1. Boost Throughput with Spine-and-Leaf Network Architecture
LAN performance isn’t normally a huge concern for IT managers. Server- to-server communication is usually plenty fast for typical application programming interface calls, database operations and intertier communications. But as NGWC drives up the number of networked systems integrated into a single application, traditional core-aggregation-access data center architectures can hit a hard wall when oversubscription and high latency affect app performance.
Spine-and-leaf network architectures represent a rethinking of data center networks, driven by almost universal adoption of virtualization and greater east/west data flows. Cramming hundreds of virtual servers into a small space requires enormous network bandwidth brought directly to the rack, which means that 10-gigabit-per-second and 100Gbps links between the core and the rack are running at much higher levels of utilization.
Spine-and-leaf topologies are designed to accommodate higher bandwidth and lower latency requirements. Leaf switches (typically top-of-rack switches) serving stacks of hypervisors are connected to multiple spine switches, which replace the function of the core switch. At a minimum, a data center would have two spine switches for redundancy. But in larger deployments, there could be many spine switches. No matter how many there are, however, every leaf connects to every spine, such that every leaf is exactly one hop away from every other leaf, cutting network latency.
In addition to better fault tolerance, spine-and-leaf topologies also deliver more bandwidth and better scalability. By jettisoning the old loop-free Spanning Tree Protocol in favor of approaches such as equal-cost multi-path routing, Shortest Path Bridging and Transparent Interconnection of Lots of Links, spine-and-leaf networks can deliver much higher levels of performance by using all of the interswitch link bandwidth available.

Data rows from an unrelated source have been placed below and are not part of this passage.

First-principles data

We ran HSE06 + Boltzmann transport with a constant mean free path on trigonal Li7 Pb2 (#164) (relaxed using the r2SCAN functional) (remark: the same calculation in r2SCAN missed its lab check; so anisotropic that a polycrystal's value can lie far from the mean) and found that its low-field Hall coefficient R_0 for H ∥ a at T = 295 K is 9.81 ×10⁻¹⁰ m³/C, its low-field ordinary Hall coefficient R_H at 295 K for B ∥ c is 8.45 ×10⁻¹⁰ m³/C and its ordinary R_H at 295 K (low-field limit, directional average, negative if electron-like) is 9.35 ×10⁻¹⁰ m³/C.
When rhombohedral Rh3 Se8 (#148) (relaxed using the r2SCAN functional) is calculated with r2SCAN + Boltzmann transport with a constant relaxation time (remark: this method missed its lab check on Hall coefficients for a constant mean free path; so anisotropic that a polycrystal's value can lie far from the mean), the low-field Hall coefficient R_0 for H ∥ a at T = 295 K is -4.57 ×10⁻¹⁰ m³/C, the low-field ordinary Hall coefficient R_H at 295 K for B ∥ c is -12.3 ×10⁻¹⁰ m³/C and the ordinary R_H at 295 K (low-field limit, directional average, negative if electron-like) is -7.14 ×10⁻¹⁰ m³/C.
We ran HSE06 + Boltzmann transport with a constant mean free path on tetragonal Ga6 Y1 (#125) (relaxed using the r2SCAN functional) (remark: the same calculation in r2SCAN missed its lab check; so anisotropic that a polycrystal's value can lie far from the mean) and found that its low-field Hall coefficient R_0 for H ∥ a at T = 295 K is -5.19 ×10⁻¹⁰ m³/C, its low-field ordinary Hall coefficient R_H at 295 K for B ∥ c is 0.577 ×10⁻¹⁰ m³/C and its ordinary R_H at 295 K (low-field limit, directional average, negative if electron-like) is -3.27 ×10⁻¹⁰ m³/C.
We ran PBEsol + Boltzmann transport with a constant mean free path on orthorhombic Pd2 Zn1 (#62) (at the r2SCAN equilibrium geometry, lattice constants ordered b < a < c) (remark: the same calculation in r2SCAN missed its lab check) and found that its low-field Hall coefficient R_0 for H ∥ a at T = 295 K is -4.37 ×10⁻¹⁰ m³/C, its ordinary R_H at 295 K (H ∥ b, low-field limit, negative if electron-like) is -2.04 ×10⁻¹⁰ m³/C, its low-field ordinary Hall coefficient R_H at 295 K for B ∥ c is 1.71 ×10⁻¹⁰ m³/C and its ordinary R_H at 295 K (low-field limit, directional average, negative if electron-like) is -1.57 ×10⁻¹⁰ m³/C.
When B2 LaAg (relaxed using the r2SCAN functional) is calculated with LAK + Boltzmann transport with a constant relaxation time (remark: the same calculation in r2SCAN missed its lab check on Hall coefficients for a constant mean free path; the lattice has imaginary phonons at 295 K in one or more functionals), the low-field Hall coefficient R_0 at T = 295 K is 1.20 ×10⁻¹⁰ m³/C.
We ran r2SCAN+SOC + Boltzmann transport with a constant relaxation time on rhombohedral O1 Zr3 (#155) (relaxed using the r2SCAN functional) (remark: the same calculation in r2SCAN missed its lab check on Hall coefficients for a constant mean free path; so anisotropic that a polycrystal's value can lie far from the mean) and found that its low-field Hall coefficient R_0 for H ∥ a at T = 295 K is -10.0 ×10⁻¹⁰ m³/C, its low-field ordinary Hall coefficient R_H at 295 K for B ∥ c is 2.16 ×10⁻¹⁰ m³/C and its ordinary R_H at 295 K (low-field limit, directional average, negative if electron-like) is -5.97 ×10⁻¹⁰ m³/C.
When tetragonal Co1 Ga8 Y2 (#123) (relaxed using the r2SCAN functional) is calculated with LAK + Boltzmann transport with a constant relaxation time (remark: the same calculation in r2SCAN missed its lab check on Hall coefficients for a constant mean free path; so anisotropic that a polycrystal's value can lie far from the mean), the low-field Hall coefficient R_0 for H ∥ a at T = 295 K is -1.87 ×10⁻¹⁰ m³/C, the low-field ordinary Hall coefficient R_H at 295 K for B ∥ c is -3.54 ×10⁻¹⁰ m³/C and the ordinary R_H at 295 K (low-field limit, directional average, negative if electron-like) is -2.42 ×10⁻¹⁰ m³/C.
We ran HSE06 + Boltzmann transport with a constant relaxation time on tetragonal B2 C1 Lu1 Ni2 (#139) (relaxed using the r2SCAN functional) (remark: the same calculation in r2SCAN missed its lab check on Hall coefficients for a constant mean free path) and found that its low-field Hall coefficient R_0 for H ∥ a at T = 295 K is -1.46 ×10⁻¹⁰ m³/C, its low-field ordinary Hall coefficient R_H at 295 K for B ∥ c is -1.51 ×10⁻¹⁰ m³/C and its ordinary R_H at 295 K (low-field limit, directional average, negative if electron-like) is -1.48 ×10⁻¹⁰ m³/C.
When orthorhombic C7 Re2 Sc5 (#65) (at the r2SCAN equilibrium geometry, lattice constants ordered c < a < b) is calculated with PBEsol + Boltzmann transport with a constant mean free path (remark: the same calculation in r2SCAN missed its lab check; a component's sign depends on the scattering that is assumed; so anisotropic that a polycrystal's value can lie far from the mean), the low-field Hall coefficient R_0 for H ∥ a at T = 295 K is 7.60 ×10⁻¹⁰ m³/C, the ordinary R_H at 295 K (H ∥ b, low-field limit, negative if electron-like) is -1.40 ×10⁻¹⁰ m³/C, the low-field ordinary Hall coefficient R_H at 295 K for B ∥ c is 14.7 ×10⁻¹⁰ m³/C and the ordinary R_H at 295 K (low-field limit, directional average, negative if electron-like) is 6.96 ×10⁻¹⁰ m³/C.
We ran HSE06 + Boltzmann transport with a constant mean free path on LiLaSn2 (Cmcm) (r2SCAN structure, axes c < a < b) (remark: the same calculation in r2SCAN missed its lab check; so anisotropic that a polycrystal's value can lie far from the mean) and found that its low-field Hall coefficient R_0 for H ∥ a at T = 295 K is -28.9 ×10⁻¹⁰ m³/C, its ordinary R_H at 295 K (H ∥ b, low-field limit, negative if electron-like) is 2.21 ×10⁻¹⁰ m³/C, its low-field ordinary Hall coefficient R_H at 295 K for B ∥ c is -20.1 ×10⁻¹⁰ m³/C and its ordinary R_H at 295 K (low-field limit, directional average, negative if electron-like) is -15.6 ×10⁻¹⁰ m³/C.
We ran r2SCAN+SOC + Boltzmann transport with a constant relaxation time on orthorhombic Ga1 Lu6 Ni2 (#71) (r²SCAN geometry, a < b < c setting) (remark: the same calculation in r2SCAN missed its lab check on Hall coefficients for a constant mean free path; a component's sign depends on the scattering that is assumed) and found that its low-field Hall coefficient R_0 for H ∥ a at T = 295 K is -1.48 ×10⁻¹⁰ m³/C, its ordinary R_H at 295 K (H ∥ b, low-field limit, negative if electron-like) is 10.6 ×10⁻¹⁰ m³/C, its low-field ordinary Hall coefficient R_H at 295 K for B ∥ c is 6.41 ×10⁻¹⁰ m³/C and its ordinary R_H at 295 K (low-field limit, directional average, negative if electron-like) is 5.19 ×10⁻¹⁰ m³/C.
When body-centered cubic Sr (relaxed using the r2SCAN functional) is calculated with r2SCAN+SOC + Boltzmann transport with a constant relaxation time (remark: the same calculation in r2SCAN missed its lab check on Hall coefficients for a constant mean free path), the low-field Hall coefficient R_0 at T = 295 K is 13.3 ×10⁻¹⁰ m³/C.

2. Improve Your Security Through Microsegmentation
Traditional data center architecture security is network driven: Pack servers onto subnets, and then possibly isolate the subnets using firewalls or access control lists. The end result is “chronological security” — application isolation is determined by when the server was installed, not what function it is serving. Microsegmentation turns this around by focusing on the applications and data flows between them. In the extreme, microsegmentation isolates every server and controls the traffic between isolated segments.
Microsegmentation does present challenges, especially in large data centers, if the network infrastructure doesn’t have a flexible way to route and patch VLANs and subnets throughout the fabric. And, of course, microsegmentation does no good without an isolation component — either ultrafast firewalls or access lists built into the network infrastructure.
When properly implemented, microsegmentation delivers many security advantages. By controlling flow into each segment, this approach prevents attackers from moving laterally within the network and provides less of an attack surface. Microsegmentation reduces the urgency of patching and updates, helping to balance the cost of system downtime and update testing against the risk of unpatched vulnerabilities. And microsegmentation requires actually documenting flows between servers, which speeds troubleshooting and helps with compliance auditing.